We are both find it very comforting. Ten is a tricky age to be---the prospect of Growing Up is looming on the horizon, but in many ways you are still a child who wants to be little and loved and safe. It seems to me that re-reading the picture books of his childhood to my son is a way of saying that just because you are older, it doesn't mean you can't love the things you loved when you were little, and also a way of saying to him that even though he is much bigger now, I am still the same Mama that I was back in the day (more or less, and give or take). It has also struck me that many of the books on his shelves were about little kids facing change, like starting school or making new friends. The uncertainty of sixth grade in a new school with new kids is distressing, and I like to imagine he is being reassured, just as he was when he started kindergarten, especially since that worked out just fine (we read Wemberly Worried last night).
It is also very nice indeed to read picture books to an older child for more intellectual reasons--you can have little chats about the fourth wall, artistic technique, how the words and the pictures are used together, and other little critical divertissements. Plus at a certain point I stopped bringing picture books into the home, and I have been enjoying reading them again so much I am thinking of getting fresh ones from the library (and this will also beautifully model the fact that grown-ups are allowed to like "childish" things, which is a soothing thought).
Though many of the books are now going to go up to the attic, or on to the library book sale, some he has made the decision to keep in his room (for now, at least). And I think that's one of the best parts of growing-up (if you are lucky enough to have had a happy childhood, of course, and the marketing surveys I conduct every so often seem to indicate that mine are) --the chance to look back at your past, and pick for yourself the memories that you want to keep, so that going forward you can still have a sense of love and warmth and safety.

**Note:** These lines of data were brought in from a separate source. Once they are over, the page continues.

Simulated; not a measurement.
{"formula": "Li4OCl2", "space_group": "I4/mmm", "property": "electric field gradients and quadrupole couplings", "method": {"name": "r²SCAN", "program": "dft", "known_error": "In our tests on 74 crystals, 83 quadrupole couplings of various elements lay typically 10% from the measured ones, and within 25% four times in five, though small ones can be far off."}, "notes": ["The gradients are for atoms at rest. Vzz is the tensor's principal value of largest size. A coupling is the size of eQVzz/h, for the isotope's tabulated quadrupole moment Q (Stone, IAEA, INDC(NDS)-0833, 2021). A site's number counts its element's sites in the structure's order.", "The remaining notes are on the crystal's structure and ground state.", "The gap in r²SCAN is typically 20 to 30% too narrow, by our tests."], "structure": {"cell": {"a": 3.806, "c": 12.747}, "sites": [["Li", "4c", 0, 0.5, 0], ["Li", "4e", 0, 0, 0.1486], ["O", "2a", 0, 0, 0], ["Cl", "4e", 0, 0, 0.3468]], "relaxed_in": "r²SCAN", "starting_structure": "a calculated one, made by putting other elements into a structure from the Materials Project or the Crystallography Open Database and relaxing it with the learned potential PET-OMat"}, "values": {"sites": {"Li1": {"Vzz_1e21_V_per_m2": -0.63, "asymmetry": 0.01, "isotope": "7Li", "quadrupole_coupling_size_MHz": 0.613, "highest_NQR_line_MHz": 0.306}, "Li2": {"Vzz_1e21_V_per_m2": -0.36, "asymmetry": 0.0, "isotope": "7Li", "quadrupole_coupling_size_MHz": 0.349, "highest_NQR_line_MHz": 0.174}, "O": {"Vzz_1e21_V_per_m2": 0.144, "asymmetry": 0.0, "isotope": "17O", "quadrupole_coupling_size_MHz": 0.089, "highest_NQR_line_MHz": 0.027}, "Cl": {"Vzz_1e21_V_per_m2": 0.052, "asymmetry": 0.0, "Vzz_axis": "along c (towards a neighbouring Li)", "isotope": "35Cl", "quadrupole_coupling_size_MHz": 0.102, "highest_NQR_line_MHz": 0.051}}}, "ground_state": {"method": "r²SCAN", "program": "dft", "energy_above_hull_meV_per_atom": 14, "magnetic_order": "none"}, "notes_on_the_results": {"notes": ["By Löwdin's projections, Cl's p orbital along the axis of Vzz holds 1.91 electrons, and the two across it 1.91 each on average. These counts move charge from anions to cations, so they compare only between sites with like neighbours, and to about 0.03 electron. In our tests an imbalance of under 0.2 electron followed the gradient poorly."]}, "run_times": {"this_property": ["r²SCAN single point with electric field gradients (7 atoms, 400 k-points): 5 s on 4 vCPUs (Intel Xeon).", "r²SCAN single point (7 atoms, 400 k-points): 6 s on 4 vCPUs (Intel Xeon).", "Together these used 44 vCPU-seconds."]}}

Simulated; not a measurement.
{"formula": "BaCa2P2", "space_group": "P-3m1", "property": "electronic permittivity and Born charges", "method": {"name": "HSE06 perturbation theory, with the ions held, on the structure from r²SCAN+rVV10", "program": "dft", "known_error": "In our tests of HSE06 on 19 crystals without moments, the electronic permittivity was typically 2% from the measured one, and at worst 35% too low."}, "notes": ["The indices and the reflectance, at normal incidence, hold well below the gap and above the vibrations, and the polarisability is by Clausius and Mossotti's relation. A single permittivity is a mean over directions, and the single index and the reflectance follow from the mean electronic permittivity. The principal indices are listed lowest first, and the birefringence is their spread.", "Tensors have x along a and y in the plane of a and b, and a Born tensor is that of the atom at its site's listed position, with a row for each direction of the field.", "The structure's stability wasn't tested in HSE06.", "The remaining notes are on the crystal's structure and ground state.", "The gap in r²SCAN+rVV10 is typically 20 to 30% too narrow, by our tests."], "values": {"electronic_permittivity": 5.93, "refractive_index": 2.43, "principal_refractive_indices": [2.418, 2.418, 2.469], "birefringence": 0.051, "reflectance_below_the_gap": 0.174, "electronic_polarisability_Å3_per_formula_unit": 22.7, "electronic_permittivity_tensor": [[5.85, 0, 0], [0, 5.85, 0], [0, 0, 6.09]], "born_charges_e": [{"site": "Ba", "mean": 2.49, "tensor": [[2.52, 0, 0], [0, 2.52, 0], [0, 0, 2.43]]}, {"site": "Ca", "mean": 1.86, "tensor": [[1.83, 0, 0], [0, 1.83, 0], [0, 0, 1.91]]}, {"site": "P", "mean": -3.1, "tensor": [[-3.09, 0, 0], [0, -3.09, 0], [0, 0, -3.13]]}]}, "structure": {"cell": {"a": 4.752, "c": 7.807}, "sites": [["Ba", "1a", 0, 0, 0], ["Ca", "2d", "1/3", "2/3", 0.3622], ["P", "2d", "1/3", "2/3", 0.7418]], "relaxed_in": "r²SCAN+rVV10", "starting_structure": "a calculated one, made by putting other elements into a structure from the Materials Project or the Crystallography Open Database and relaxing it with the learned potential PET-OMat"}, "ground_state": {"method": "r²SCAN+rVV10", "program": "dft", "energy_above_hull_meV_per_atom": 0, "magnetic_order": "none"}, "run_times": {"this_property": ["HSE06 single point (5 atoms, 36 k-points): 7 s on 16 vCPUs (AMD EPYC).", "HSE06 DFPT permittivity and Born charges with their ground state (5 atoms, 36 k-points, further k-points of its own for the field's response): 47 s on 16 vCPUs (AMD EPYC).", "Together these used 14 vCPU-minutes."]}}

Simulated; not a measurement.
{"formula": "Rb2Na2BaBi2", "space_group": "R-3m", "property": "effective masses", "method": {"name": "r²SCAN+rVV10 without spin–orbit coupling or phonons, as the bare bands' conductivity masses, averaged over each edge's carriers at 300 K", "program": "The DFT code and BoltzTraP2 26.3.1", "known_error": "In our tests on two lead chalcogenides, of whose gaps spin–orbit coupling takes much, masses without it were about four times the measured ones or more."}, "notes": ["A carrier's mass is the harmonic mean over directions.", "The distance to the next band is the least at one k-point, among the states within 0.1 eV of the edge.", "Spin–orbit coupling splits a degenerate valence top, and can make the holes' density-of-states mass lighter.", "Coordinates of k are in the reciprocal axes of the conventional cell.", "The remaining notes are on the crystal's structure and ground state.", "The ground state's two gaps alone don't show whether spin–orbit coupling has inverted the bands.", "Without spin–orbit coupling, the gap in r²SCAN+rVV10 of a compound of Pb, Bi or Po can be far wider than the real one, as it is in PbTe and Bi₂Te₃.", "With spin–orbit coupling a gap in r²SCAN+rVV10 is usually too narrow, unless the bands are inverted, so it needn't be nearer the real one than the gap without."], "caution": "Some of these results are doubtful; see the notes after them.", "values": {"electron_mass_mₑ": 0.11, "electron_density_of_states_mass_mₑ": 0.1, "effective_density_of_conduction_states_at_300_K_per_cm3": 8e+17, "conduction_bottom_at": "Γ", "distance_to_the_next_conduction_band_eV": 1.51, "hole_mass_mₑ": 0.94, "hole_masses_by_direction_mₑ": {"in the ab plane": 0.78, "along c": 1.6}, "hole_density_of_states_mass_mₑ": 1.8, "effective_density_of_valence_states_at_300_K_per_cm3": 6.3e+19, "valence_top_at": "zone-boundary point k = (0, 0, 1.5)", "distance_to_the_next_valence_band_eV": 0.0}, "structure": {"cell": {"a": 5.588, "c": 30.134}, "sites": [["Rb", "6c", 0, 0, 0.1336], ["Na", "6c", 0, 0, 0.3887], ["Ba", "3a", 0, 0, 0], ["Bi", "6c", 0, 0, 0.2668]], "relaxed_in": "r²SCAN+rVV10", "starting_structure": "a calculated one from the Alexandria database"}, "ground_state": {"method": "r²SCAN+rVV10", "program": "dft", "energy_above_hull_meV_per_atom": 24, "magnetic_order": "none"}, "notes_on_the_results": {"notes": ["Spin–orbit coupling, which is left out, takes much of HSE06's gap, so the real masses may be far from these, and even several times lighter.", "Two bands meet at the valence top, to within 5 meV.", "Spin–orbit coupling may invert these bands, which would make these masses false."]}, "run_times": {"this_property": ["r²SCAN+rVV10 single point with band energies (7 atoms, 100 k-points, bands at 32 k-points): 11 s on 4 vCPUs (Intel Xeon).", "r²SCAN+rVV10 single point with band energies, 5 runs (7 atoms, 100 k-points): from 5 s (bands at 251 k-points) to 11 s (bands at 145 k-points) on 16 vCPUs, summing to 37 s.", "BoltzTraP2, band interpolation and Boltzmann transport (7 atoms, 4 bands, 655 irreducible k-points): 21 s on 4 vCPUs (AMD EPYC).", "Together these used 12 vCPU-minutes."]}}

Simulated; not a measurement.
{"formula": "Pd8PtSb2", "space_group": "Immm", "property": "Bader charges", "method": {"name": "r²SCAN, with Bader's analysis of the density", "program": "our DFT code", "known_error": "In our tests on over 100 crystals, our DFT code's and VASP's mean charges of an element differed by 0.01 e in the median, and by about 0.3 e at most, in perchlorates, where our DFT code's match a calculation with all the electrons."}, "notes": ["Sites are numbered by element in the order of the structure's list, and are given only where an element's atoms differ by 0.05 e or more.", "A Bader charge is not an oxidation state: in a salt it's usually smaller, and in an alloy it also counts how the atoms share the space.", "Our own script averages the atoms' charges, and gives any maximum of the density on a bond between two like atoms of a non-metal or metalloid to those atoms.", "Electrons between the atoms, as in an electride, count as an atom's unless the density has a maximum there.", "The values leave out spin–orbit coupling."], "structure": {"cell": {"a": 4.129, "b": 7.39, "c": 11.862}, "sites": [["Pd", "4g", 0, 0.2879, 0], ["Pd", "4i", 0, 0, 0.1528], ["Pd", "8l", 0, 0.232, 0.3408], ["Pt", "2b", 0, 0.5, 0.5], ["Sb", "4j", 0.5, 0, 0.317]], "relaxed_in": "r²SCAN", "starting_structure": "a calculated one from the Alexandria database"}, "values": {"mean_charges_e": {"Pd": -0.13, "Pt": -0.31, "Sb": 0.69}, "charges_of_unlike_sites_e": {"Pd1": -0.13, "Pd2": -0.09, "Pd3": -0.16}, "mean_basin_volumes_Å3": {"Pd": 16.2, "Pt": 17.7, "Sb": 16.8}}, "ground_state": {"method": "r²SCAN", "program": "our DFT code", "energy_above_hull_meV_per_atom": 21, "magnetic_order": "none"}, "run_times": {"this_property": ["Our DFT code, r²SCAN single point with Bader charges (11 atoms, 540 k-points): 47 s on 4 vCPUs (AMD EPYC)."]}}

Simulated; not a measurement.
{"formula": "VPd3Pt4", "space_group": "C2/m", "property": "a calculation that gave no result", "of": {"calculation": "a calculation of field gradients", "settings": {"element": "Pt", "spin_orbit": false}}, "method": {"name": "a calculation of field gradients, for the crystal as relaxed in r²SCAN", "program": "dft"}, "caution": "The crystal's structure or ground state is in some doubt; see the notes after the results.", "structure": {"cell": {"a": 8.742, "b": 3.862, "c": 7.81, "beta": 116.5}, "sites": [["V", "2a", 0, 0, 0], ["Pd", "2c", 0, 0, 0.5], ["Pd", "4i", 0.4991, 0, 0.7581], ["Pt", "4i", 0.2482, 0, 0.3697], ["Pt", "4i", 0.2539, 0, 0.8795]], "relaxed_in": "r²SCAN", "starting_structure": "a guess, made by putting other elements into another crystal's structure, and relaxing or resizing it with learned potentials"}, "ground_state": {"method": "r²SCAN", "program": "dft", "energy_above_hull_meV_per_atom": 1, "magnetic_order": "antiferromagnetic", "kind_of_order_is_decided_in_this_method": false}, "notes_on_the_results": {"notes": ["The electrons settled in another state when they were calculated again.", "The remaining notes are on the crystal's structure and ground state.", "The magnetic order is undecided, since the lowest states are too close to rank with confidence. DFT often gives a metal weak moments that the real one lacks, so this one's may not be real."]}, "run_times": {"this_calculation": ["r²SCAN single point with electric field gradients (16 atoms, 384 k-points, spin-polarised, 800 eV cutoff): 9.0 min on 16 vCPUs (AMD EPYC)."]}}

(NB: I never ever ever read my kids Love You Forever. Just saying.)
So here's my ten year old's best loved picture book from his youth
: Archie and the Pirates, by Marc Rosenthall.
Here's the post I wrote about it, back when my son was six and the book arrived in our house. I myself still have two picture books from my own childhood--The Sun Shone on the Elephant, and I Had Trouble In Getting To Solla Sollew. (Both these books are about the failure of escapist fantasy to bring comfort, which disturbs me a tad...).